Pakistan is looking for a new gun and are like china's number one weapons consumer. If anyone will adopt 5.8 it should be them. 5.8 is also a little longer range than 5.56 so should be good for Pakistan. China designed 5.8mm to be usable at 800m from QJY88.
Highly doubt it.
The Pakistani military may be seeking a new rifle but not a new calibre. The intention thus far has been to replace the now vintage G3. Pakistan seems intent like India, Türkiye, Iran to retain 7.62x51mm NATO calibre. This is likely due to the fact that POF the state owned state run arms maker already owns a factory for manufacturing 7.62x51mm.
The same for 7.62x39mm and 5.56x45mm. The Pakistani government has existing infrastructure and easy access to socks and weapons.
The thing about the third world or even second world is that the nations have finite resources. Pakistan, India, Türkiye have grand modernization programs. Some more than others, still they have limitations on spending. with the priority going to the higher end projects. New ships, Fighters, missiles, armor and artillery.
small arms gets the bottom rung. Made all the more so as there is always a want to “indigenize”. The Pakistani government owned armory made G3s under license. They make AKs under license. They got M4’s for free. The Pakistani state owned and operated armories want to build the new rifle for the Pakistani army. It’s a matter of Pride and Ambition.
Additional thought::
Time and time again despite QBZ95 having been available. The Chinese have exported and licensed the 5.56x45mm NATO chambered QBZ97. When at international arms shows the Chinese have shown 5.56x45mm, 7.62x39mm and 7.62x51mm rifles before the 5.8x42mm. Even when they have shown 5.8x42mm its often only in Chinese arms shows and often surrounded by the other three calibres.
There is next to zero likelihood of any non-China nation properly introducing a new intermediate caliber like 5.8mm given how widespread 5.56 and 5.54 (and 7.62x39) are, and more importantly how widespread the magazines, tooling, and manufacturing for those calibres are. Not to mention how widespread the actual rifles chambered in those intermediate cartridges are.
I would have reversed the 5.45 and 7.62x39mm reference here. Because 5.45x39mm is nowhere near as popular as the cartridge it was supposed to replace. Of course it doesn’t help that much of its user base in Europe bailed on the Warsaw pact for NATO the second the crimson hammer and Sickle flag came off the flagpole.
The US also is not "moving away" from 5.56; that cartridge will remain widespread in both the US military and across the globe for many, many decades yet.

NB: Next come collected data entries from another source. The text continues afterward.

Relaxed structures from a DFT study of Sb on Ge's site at the 30° Shockley partial in Ge (Fd-3m)

They can include metastable forms and reference structures, such as a clean host or a free molecule. Learned potentials proposed many of the starting structures, and made any amorphous part.

The defect in the perfect supercell (Ge575Sb), relaxed in r2SCAN:
576
Lattice="20.8635 -19.6703 0 20.8635 19.6703 0 0 0 16.0607" pbc="T T T"
Ge 20.864 -17.21 0
Ge 23.182 -16.392 0.001
Ge 16.227 -13.929 0
Ge 23.179 -13.934 0
Ge 18.545 -13.112 0
Ge 25.497 -13.116 0.001
Ge 11.591 -10.652 -0.001
Ge 18.545 -10.654 -0.001
Ge 25.494 -10.658 0
Ge 13.909 -9.834 0
Ge 20.862 -9.835 0
Ge 27.812 -9.84 0.004
Ge 13.909 -7.376 -0.001
Ge 20.861 -7.378 -0.001
Ge 27.791 -7.382 0.007
Ge 9.273 -6.556 0
Ge 16.226 -6.557 0
Ge 23.177 -6.556 0
Ge 30.101 -6.546 0.036
Ge 9.273 -4.098 0
Ge 16.227 -4.1 -0.001
Ge 23.178 -4.099 -0.001
Ge 37.099 -4.088 0.012
Ge 4.638 -3.278 0.001
Ge 11.591 -3.28 0
Ge 18.544 -3.28 0
Ge 25.495 -3.276 0.001
Ge 32.433 -3.246 0.035
Ge 4.637 -0.82 0
Ge 11.591 -0.822 0
Ge 18.546 -0.823 0
Ge 25.497 -0.818 -0.001
Ge 32.449 -0.79 0.007
Ge 39.413 -0.814 0.002
Ge 0.004 0.003 0.001
Ge 6.955 -0.002 0.001
Ge 13.909 -0.004 0
Ge 20.863 -0.001 0
Ge 27.814 0.005 0.001
Ge 34.774 0.011 0.004
Ge 6.953 2.456 0
Ge 13.91 2.454 0
Ge 20.865 2.456 0
Ge 27.817 2.463 -0.001
Ge 34.773 2.468 0
Ge 9.272 3.273 0.001
Ge 16.228 3.271 0
Ge 23.181 3.279 0
Ge 30.133 3.285 0
Ge 37.092 3.284 0.001
Ge 9.269 5.731 0.002
Ge 16.232 5.728 0.002
Ge 23.184 5.736 0
Ge 30.136 5.742 -0.001
Ge 11.59 6.544 0.002
Ge 18.549 6.551 0.001
Ge 25.5 6.558 0
Ge 32.454 6.56 0
Ge 11.585 9.003 0.012
Ge 18.554 9.008 0.004
Ge 25.502 9.016 0
Ge 13.917 9.784 0.013
Ge 20.869 9.834 0.001
Ge 27.819 9.838 0
Ge 20.871 12.291 0.002
Ge 27.82 12.295 0
Ge 16.277 13.124 0.013
Ge 23.187 13.115 0.001
Ge 23.185 15.573 0.001
Ge 18.555 16.397 0.002
Ge 13.995 12.233 0.142
Ge 19.705 -16.39 2.009
Ge 19.704 -13.932 2.007
Ge 26.656 -13.936 2.008
Ge 15.068 -13.11 2.008
Ge 22.021 -13.113 2.008
Ge 15.068 -10.653 2.007
Ge 22.02 -10.656 2.007
Ge 28.971 -10.661 2.01
Ge 10.432 -9.833 2.008
Ge 17.385 -9.834 2.007
Ge 24.337 -9.836 2.009
Ge 10.432 -7.376 2.007
Ge 17.385 -7.377 2.007
Ge 24.33 -7.378 2.01
Ge 31.29 -7.388 2.017
Ge 12.75 -6.557 2.007
Ge 19.702 -6.558 2.007
Ge 26.644 -6.555 2.016
Ge 5.797 -4.098 2.008
Ge 12.75 -4.099 2.007
Ge 19.703 -4.1 2.007
Ge 26.654 -4.097 2.007
Ge 33.622 -4.088 2.017
Ge 8.114 -3.279 2.008
Ge 15.068 -3.28 2.008
Ge 22.02 -3.279 2.008
Ge 28.97 -3.273 2.013
Ge 35.938 -3.268 2.017
Ge 1.162 -0.818 2.008
Ge 8.114 -0.821 2.008
Ge 15.069 -0.823 2.007
Ge 22.022 -0.821 2.007
Ge 28.974 -0.814 2.007
Ge 35.934 -0.81 2.01
Ge 3.479 0.001 2.009
Ge 10.432 -0.003 2.008
Ge 17.386 -0.004 2.008
Ge 24.338 0.001 2.007
Ge 31.288 0.016 2.017
Ge 38.253 0.005 2.01
Ge 3.477 2.458 2.008
Ge 10.431 2.454 2.008
Ge 17.389 2.454 2.008
Ge 24.341 2.459 2.007
Ge 31.293 2.472 2.01
Ge 38.251 2.463 2.008
Ge 5.795 3.276 2.009
Ge 12.75 3.271 2.009
Ge 19.705 3.275 2.008
Ge 26.657 3.281 2.008
Ge 33.612 3.285 2.009
Ge 12.751 5.729 2.011
Ge 19.708 5.733 2.009
Ge 26.66 5.739 2.007
Ge 33.613 5.742 2.007
Ge 15.073 6.537 2.015
Ge 8.111 6.551 2.01
Ge 22.024 6.556 2.008
Ge 28.976 6.56 2.008
Ge 15.081 8.991 2.025
Ge 22.027 9.013 2.009
Ge 28.978 9.018 2.007
Ge 10.426 9.825 2.017
Ge 17.394 9.828 2.011
Ge 24.343 9.836 2.008
Ge 17.411 12.287 2.026
Ge 24.344 12.294 2.008
Ge 19.722 13.116 2.014
Ge 26.661 13.115 2.008
Ge 19.711 15.574 2.01
Ge 22.028 16.395 2.009
Ge 33.6 -6.546 2.051
Ge 20.864 -17.21 4.015
Ge 23.182 -16.392 4.016
Ge 16.227 -13.93 4.015
Ge 23.18 -13.934 4.015
Ge 18.544 -13.112 4.016
Ge 25.498 -13.115 4.016
Ge 11.591 -10.652 4.015
Ge 18.544 -10.655 4.015
Ge 25.496 -10.657 4.015
Ge 13.908 -9.834 4.015
Ge 20.861 -9.835 4.016
Ge 27.813 -9.837 4.017
Ge 13.908 -7.376 4.015
Ge 20.859 -7.378 4.016
Ge 27.812 -7.379 4.015
Ge 9.274 -6.556 4.015
Ge 16.226 -6.557 4.015
Ge 23.175 -6.557 4.017
Ge 30.129 -6.554 4.02
Ge 9.273 -4.098 4.015
Ge 16.227 -4.1 4.015
Ge 23.179 -4.099 4.014
Ge 30.135 -4.096 4.016
Ge 37.097 -4.096 4.02
Ge 4.639 -3.277 4.016
Ge 11.591 -3.28 4.016
Ge 18.544 -3.281 4.015
Ge 25.496 -3.276 4.016
Ge 32.45 -3.27 4.021
Ge 4.638 -0.82 4.016
Ge 11.591 -0.822 4.015
Ge 18.546 -0.823 4.014
Ge 25.497 -0.818 4.014
Ge 32.454 -0.812 4.016
Ge 39.412 -0.817 4.016
Ge 0.002 0.002 4.016
Ge 6.955 -0.001 4.016
Ge 13.909 -0.004 4.016
Ge 20.863 -0.001 4.015
Ge 27.814 0.004 4.016
Ge 34.772 0.007 4.018
Ge 6.954 2.457 4.015
Ge 13.91 2.453 4.016
Ge 20.865 2.456 4.015
Ge 27.817 2.462 4.015
Ge 34.773 2.465 4.015
Ge 9.272 3.275 4.016
Ge 16.229 3.269 4.018
Ge 23.181 3.278 4.015
Ge 30.133 3.287 4.017
Ge 37.091 3.282 4.016
Ge 9.272 5.732 4.016
Ge 16.234 5.725 4.021
Ge 23.184 5.736 4.015
Ge 30.135 5.743 4.015
Ge 11.59 6.549 4.017
Ge 18.549 6.551 4.017
Ge 25.5 6.558 4.015
Ge 32.453 6.561 4.015
Ge 11.592 9.007 4.02
Ge 18.552 9.01 4.019
Ge 25.502 9.016 4.015
Ge 13.909 9.828 4.02
Ge 20.868 9.834 4.017
Ge 27.819 9.838 4.015
Ge 13.918 12.287 4.033
Ge 20.875 12.291 4.02
Ge 27.82 12.295 4.015
Ge 16.233 13.116 4.02
Ge 23.189 13.115 4.018
Ge 23.185 15.573 4.016
Ge 18.551 16.395 4.017
Ge 19.705 -16.39 6.023
Ge 19.704 -13.932 6.022
Ge 26.657 -13.936 6.022
Ge 15.067 -13.111 6.023
Ge 22.021 -13.114 6.023
Ge 15.067 -10.653 6.022
Ge 22.02 -10.656 6.022
Ge 28.974 -10.659 6.022
Ge 10.432 -9.833 6.023
Ge 17.385 -9.835 6.023
Ge 24.337 -9.836 6.023
Ge 10.432 -7.375 6.022
Ge 17.383 -7.377 6.022
Ge 24.337 -7.378 6.021
Ge 31.293 -7.38 6.023
Ge 12.75 -6.557 6.023
Ge 19.699 -6.557 6.022
Ge 26.654 -6.556 6.022
Ge 33.609 -6.553 6.024
Ge 5.797 -4.098 6.023
Ge 12.75 -4.099 6.022
Ge 19.703 -4.1 6.022
Ge 26.656 -4.098 6.021
Ge 33.616 -4.095 6.023
Ge 8.115 -3.278 6.023
Ge 15.067 -3.28 6.023
Ge 22.02 -3.278 6.022
Ge 28.972 -3.274 6.022
Ge 35.933 -3.273 6.023
Ge 1.161 -0.819 6.023
Ge 8.114 -0.821 6.023
Ge 15.069 -0.823 6.023
Ge 22.021 -0.821 6.022
Ge 28.975 -0.816 6.021
Ge 35.934 -0.815 6.022
Ge 3.479 0.001 6.023
Ge 10.432 -0.002 6.023
Ge 17.387 -0.006 6.023
Ge 24.338 0.002 6.022
Ge 31.291 0.007 6.022
Ge 38.251 0.004 6.023
Ge 3.477 2.458 6.023
Ge 10.432 2.455 6.023
Ge 17.39 2.45 6.023
Ge 24.34 2.459 6.022
Ge 31.294 2.465 6.021
Ge 38.25 2.462 6.022
Ge 5.795 3.277 6.023
Ge 12.75 3.273 6.024
Ge 19.706 3.275 6.023
Ge 26.657 3.281 6.022
Ge 33.612 3.284 6.023
Ge 12.752 5.73 6.023
Ge 19.709 5.732 6.023
Ge 26.659 5.739 6.022
Ge 33.613 5.741 6.022
Ge 15.07 6.549 6.024
Ge 8.112 6.553 6.023
Ge 22.025 6.555 6.023
Ge 28.975 6.562 6.023
Ge 15.074 9.007 6.024
Ge 22.027 9.013 6.023
Ge 28.977 9.019 6.022
Ge 10.428 9.832 6.024
Ge 17.39 9.832 6.024
Ge 24.344 9.836 6.023
Ge 17.394 12.29 6.024
Ge 24.348 12.294 6.023
Ge 19.71 13.115 6.024
Ge 26.663 13.115 6.023
Ge 19.709 15.573 6.023
Ge 22.026 16.394 6.024
Ge 20.864 -17.21 8.03
Ge 23.182 -16.392 8.03
Ge 16.227 -13.93 8.03
Ge 23.18 -13.934 8.03
Ge 18.544 -13.112 8.03
Ge 25.498 -13.115 8.03
Ge 11.591 -10.652 8.03
Ge 18.544 -10.655 8.03
Ge 25.496 -10.657 8.029
Ge 13.908 -9.833 8.03
Ge 20.861 -9.835 8.03
Ge 27.813 -9.837 8.028
Ge 13.908 -7.376 8.03
Ge 20.859 -7.378 8.028
Ge 27.812 -7.379 8.028
Ge 9.274 -6.556 8.031
Ge 16.225 -6.557 8.03
Ge 23.174 -6.557 8.027
Ge 30.128 -6.553 8.025
Ge 9.273 -4.098 8.03
Ge 16.227 -4.1 8.03
Ge 23.179 -4.099 8.029
Ge 30.133 -4.095 8.028
Ge 37.097 -4.096 8.026
Ge 4.639 -3.277 8.031
Ge 11.591 -3.28 8.031
Ge 18.544 -3.281 8.03
Ge 25.495 -3.276 8.028
Ge 32.449 -3.27 8.025
Ge 4.638 -0.82 8.03
Ge 11.591 -0.822 8.03
Ge 18.546 -0.823 8.03
Ge 25.497 -0.818 8.028
Ge 32.453 -0.811 8.027
Ge 39.411 -0.817 8.029
Ge 0.002 0.002 8.031
Ge 6.955 -0.001 8.031
Ge 13.909 -0.004 8.031
Ge 20.863 -0.002 8.03
Ge 27.813 0.005 8.028
Ge 34.771 0.007 8.028
Ge 6.954 2.457 8.03
Ge 13.91 2.454 8.03
Ge 20.865 2.456 8.03
Ge 27.817 2.463 8.029
Ge 34.772 2.465 8.029
Ge 9.272 3.275 8.031
Ge 16.229 3.269 8.029
Ge 23.181 3.278 8.03
Ge 30.132 3.287 8.027
Ge 37.09 3.282 8.03
Ge 9.272 5.732 8.03
Ge 16.234 5.725 8.026
Ge 23.184 5.736 8.03
Ge 30.135 5.744 8.029
Ge 11.59 6.55 8.03
Ge 18.549 6.552 8.03
Ge 25.5 6.558 8.03
Ge 32.453 6.561 8.03
Ge 11.592 9.008 8.026
Ge 18.552 9.01 8.028
Ge 25.502 9.016 8.03
Ge 13.909 9.828 8.028
Ge 20.868 9.834 8.03
Ge 27.819 9.838 8.031
Ge 13.917 12.287 8.013
Ge 20.874 12.292 8.026
Ge 27.82 12.295 8.031
Ge 16.232 13.117 8.028
Ge 23.189 13.115 8.03
Ge 23.185 15.573 8.03
Ge 18.55 16.396 8.03
Ge 19.705 -16.39 10.038
Ge 19.703 -13.932 10.037
Ge 26.656 -13.936 10.037
Ge 15.068 -13.11 10.037
Ge 22.021 -13.114 10.037
Ge 15.068 -10.653 10.037
Ge 22.019 -10.656 10.037
Ge 28.97 -10.661 10.035
Ge 10.432 -9.833 10.038
Ge 17.385 -9.834 10.038
Ge 24.336 -9.837 10.037
Ge 10.433 -7.375 10.038
Ge 17.385 -7.377 10.037
Ge 24.329 -7.379 10.034
Ge 31.288 -7.387 10.028
Ge 12.75 -6.556 10.038
Ge 19.702 -6.558 10.037
Ge 26.642 -6.555 10.029
Ge 33.598 -6.545 9.996
Ge 5.797 -4.098 10.038
Ge 12.75 -4.099 10.038
Ge 19.703 -4.1 10.037
Ge 26.652 -4.097 10.036
Ge 33.62 -4.086 10.028
Ge 8.114 -3.279 10.038
Ge 15.068 -3.28 10.038
Ge 22.02 -3.279 10.037
Ge 28.968 -3.272 10.032
Ge 35.937 -3.268 10.031
Ge 1.162 -0.818 10.037
Ge 8.114 -0.821 10.038
Ge 15.069 -0.823 10.038
Ge 22.022 -0.821 10.037
Ge 28.973 -0.813 10.035
Ge 35.934 -0.81 10.035
Ge 3.479 0.001 10.038
Ge 10.432 -0.003 10.038
Ge 17.386 -0.004 10.038
Ge 24.338 0.001 10.037
Ge 31.287 0.017 10.028
Ge 38.253 0.005 10.037
Ge 3.477 2.458 10.037
Ge 10.431 2.454 10.037
Ge 17.389 2.453 10.038
Ge 24.341 2.459 10.037
Ge 31.293 2.473 10.034
Ge 38.251 2.463 10.037
Ge 5.795 3.276 10.038
Ge 12.749 3.272 10.038
Ge 19.705 3.275 10.038
Ge 26.657 3.282 10.037
Ge 33.613 3.286 10.036
Ge 12.751 5.729 10.035
Ge 19.708 5.733 10.037
Ge 26.66 5.739 10.037
Ge 33.614 5.743 10.037
Ge 15.073 6.537 10.033
Ge 8.111 6.551 10.037
Ge 22.024 6.556 10.038
Ge 28.976 6.561 10.038
Ge 15.081 8.992 10.022
Ge 22.027 9.013 10.037
Ge 28.978 9.018 10.037
Ge 10.425 9.826 10.031
Ge 17.393 9.829 10.037
Ge 24.343 9.836 10.038
Ge 17.41 12.288 10.021
Ge 24.345 12.294 10.038
Ge 19.722 13.116 10.034
Ge 26.661 13.115 10.039
Ge 19.71 15.574 10.035
Ge 22.027 16.395 10.038
Ge 13.994 12.233 11.903
Ge 20.864 -17.21 12.045
Ge 23.182 -16.392 12.046
Ge 16.227 -13.929 12.045
Ge 23.179 -13.934 12.045
Ge 18.545 -13.112 12.045
Ge 25.497 -13.116 12.045
Ge 11.591 -10.652 12.045
Ge 18.544 -10.654 12.045
Ge 25.494 -10.658 12.044
Ge 13.909 -9.833 12.046
Ge 20.862 -9.835 12.045
Ge 27.812 -9.84 12.042
Ge 13.909 -7.376 12.045
Ge 20.86 -7.378 12.045
Ge 27.791 -7.381 12.036
Ge 9.273 -6.556 12.046
Ge 16.226 -6.557 12.046
Ge 23.177 -6.556 12.044
Ge 30.101 -6.545 12.01
Ge 9.273 -4.098 12.045
Ge 16.227 -4.1 12.045
Ge 23.178 -4.099 12.044
Ge 30.123 -4.087 12.045
Ge 37.099 -4.088 12.034
Ge 4.638 -3.277 12.046
Ge 11.591 -3.279 12.046
Ge 18.544 -3.281 12.045
Ge 25.494 -3.275 12.044
Ge 32.432 -3.246 12.011
Ge 4.637 -0.82 12.045
Ge 11.591 -0.822 12.045
Ge 18.546 -0.823 12.045
Ge 25.497 -0.818 12.044
Ge 32.448 -0.79 12.035
Ge 39.412 -0.814 12.044
Ge 0.004 0.003 12.046
Ge 6.955 -0.002 12.046
Ge 13.909 -0.004 12.046
Ge 20.863 -0.001 12.045
Ge 27.813 0.006 12.043
Ge 34.773 0.01 12.042
Ge 6.953 2.456 12.045
Ge 13.91 2.454 12.045
Ge 20.865 2.456 12.045
Ge 27.817 2.464 12.044
Ge 34.773 2.468 12.044
Ge 9.272 3.273 12.046
Ge 16.228 3.271 12.046
Ge 23.181 3.278 12.045
Ge 30.133 3.286 12.044
Ge 37.092 3.284 12.045
Ge 9.269 5.731 12.044
Ge 16.232 5.729 12.044
Ge 23.184 5.736 12.045
Ge 30.136 5.743 12.045
Ge 11.59 6.544 12.046
Ge 18.549 6.551 12.046
Ge 25.5 6.558 12.046
Ge 32.454 6.561 12.045
Ge 11.585 9.004 12.034
Ge 18.554 9.009 12.043
Ge 25.502 9.016 12.045
Ge 13.917 9.784 12.036
Ge 20.869 9.834 12.046
Ge 27.819 9.838 12.046
Ge 20.871 12.291 12.045
Ge 27.82 12.295 12.045
Ge 16.277 13.124 12.036
Ge 23.187 13.115 12.046
Ge 23.184 15.572 12.045
Ge 18.555 16.398 12.045
Ge 19.708 -16.387 14.054
Ge 19.705 -13.93 14.053
Ge 26.65 -13.942 14.053
Ge 15.068 -13.111 14.053
Ge 22.023 -13.112 14.053
Ge 15.068 -10.653 14.053
Ge 22.021 -10.655 14.052
Ge 28.955 -10.676 14.053
Ge 10.432 -9.833 14.053
Ge 17.386 -9.835 14.053
Ge 24.338 -9.835 14.053
Ge 10.432 -7.375 14.053
Ge 17.385 -7.377 14.053
Ge 24.334 -7.378 14.052
Ge 31.129 -7.437 14.052
Ge 12.75 -6.557 14.053
Ge 19.702 -6.558 14.053
Ge 26.65 -6.554 14.052
Sb 33.614 -6.557 14.055
Ge 5.797 -4.098 14.053
Ge 12.75 -4.099 14.053
Ge 19.703 -4.1 14.052
Ge 26.651 -4.096 14.052
Ge 33.615 -3.922 14.053
Ge 8.114 -3.278 14.054
Ge 15.068 -3.28 14.053
Ge 22.02 -3.279 14.053
Ge 28.965 -3.268 14.053
Ge 35.974 -3.246 14.054
Ge 1.16 -0.819 14.053
Ge 8.114 -0.821 14.053
Ge 15.069 -0.823 14.053
Ge 22.022 -0.821 14.052
Ge 28.973 -0.81 14.052
Ge 35.942 -0.79 14.053
Ge 3.478 -0.001 14.054
Ge 10.432 -0.003 14.054
Ge 17.386 -0.004 14.053
Ge 24.338 0.002 14.053
Ge 31.289 0.011 14.052
Ge 38.262 0.014 14.054
Ge 3.475 2.456 14.053
Ge 10.431 2.455 14.053
Ge 17.389 2.453 14.053
Ge 24.341 2.459 14.052
Ge 31.294 2.469 14.052
Ge 38.254 2.47 14.053
Ge 5.792 3.272 14.054
Ge 12.75 3.271 14.054
Ge 19.705 3.275 14.053
Ge 26.657 3.282 14.053
Ge 33.612 3.284 14.053
Ge 12.751 5.73 14.053
Ge 19.708 5.733 14.053
Ge 26.659 5.739 14.053
Ge 33.613 5.742 14.052
Ge 8.104 6.54 14.054
Ge 15.07 6.543 14.054
Ge 22.025 6.556 14.053
Ge 28.976 6.561 14.053
Ge 15.084 9.002 14.054
Ge 22.027 9.013 14.053
Ge 28.978 9.018 14.053
Ge 10.418 9.784 14.054
Ge 17.398 9.826 14.054
Ge 24.343 9.836 14.053
Ge 17.402 12.282 14.054
Ge 24.345 12.294 14.053
Ge 19.716 13.116 14.054
Ge 26.661 13.115 14.054
Ge 19.709 15.573 14.053
Ge 22.027 16.393 14.054
Ge 30.123 -4.087 16.059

Exactly. The 6.8x51mm fury and its related M7, M250 weapons are specialized for combat infantry units. The U.S. is moving to more specialization in its combat arms. This has resulted in three new calibre being adopted for specific roles.
6.8x51mm for the “Close Combat force” of the US Army (basically infantry and infantry related units.) to allow AP at infantry ranges and engagement of enemy forces at extended ranges.
6.5 Creedmoor for Special Operations
Command specifically for combat in COIN.
.300 blk for commandos in PSD and raiding ops. Where they want to be scary quiet.
Like all military though there is an even larger force of soldiers who are not intended to use those weapons the support and logistics troops. The Guys who cook, drive trucks and stack gear. The guys who make power points and read and give Ibuprofen tablets. Those guys don’t need nor have the skills to take advantage of the three caliber above. They need a Personal defense weapon but not a rifle able to take targets at over 600m. They need something compact but not Hollywood quiet. 5.56x45mm fits the bill and will for the foreseeable future. This and the fact it takes along time for a full transition means that top tier nations are likely to be able to sustain 5.56x45mm for decades.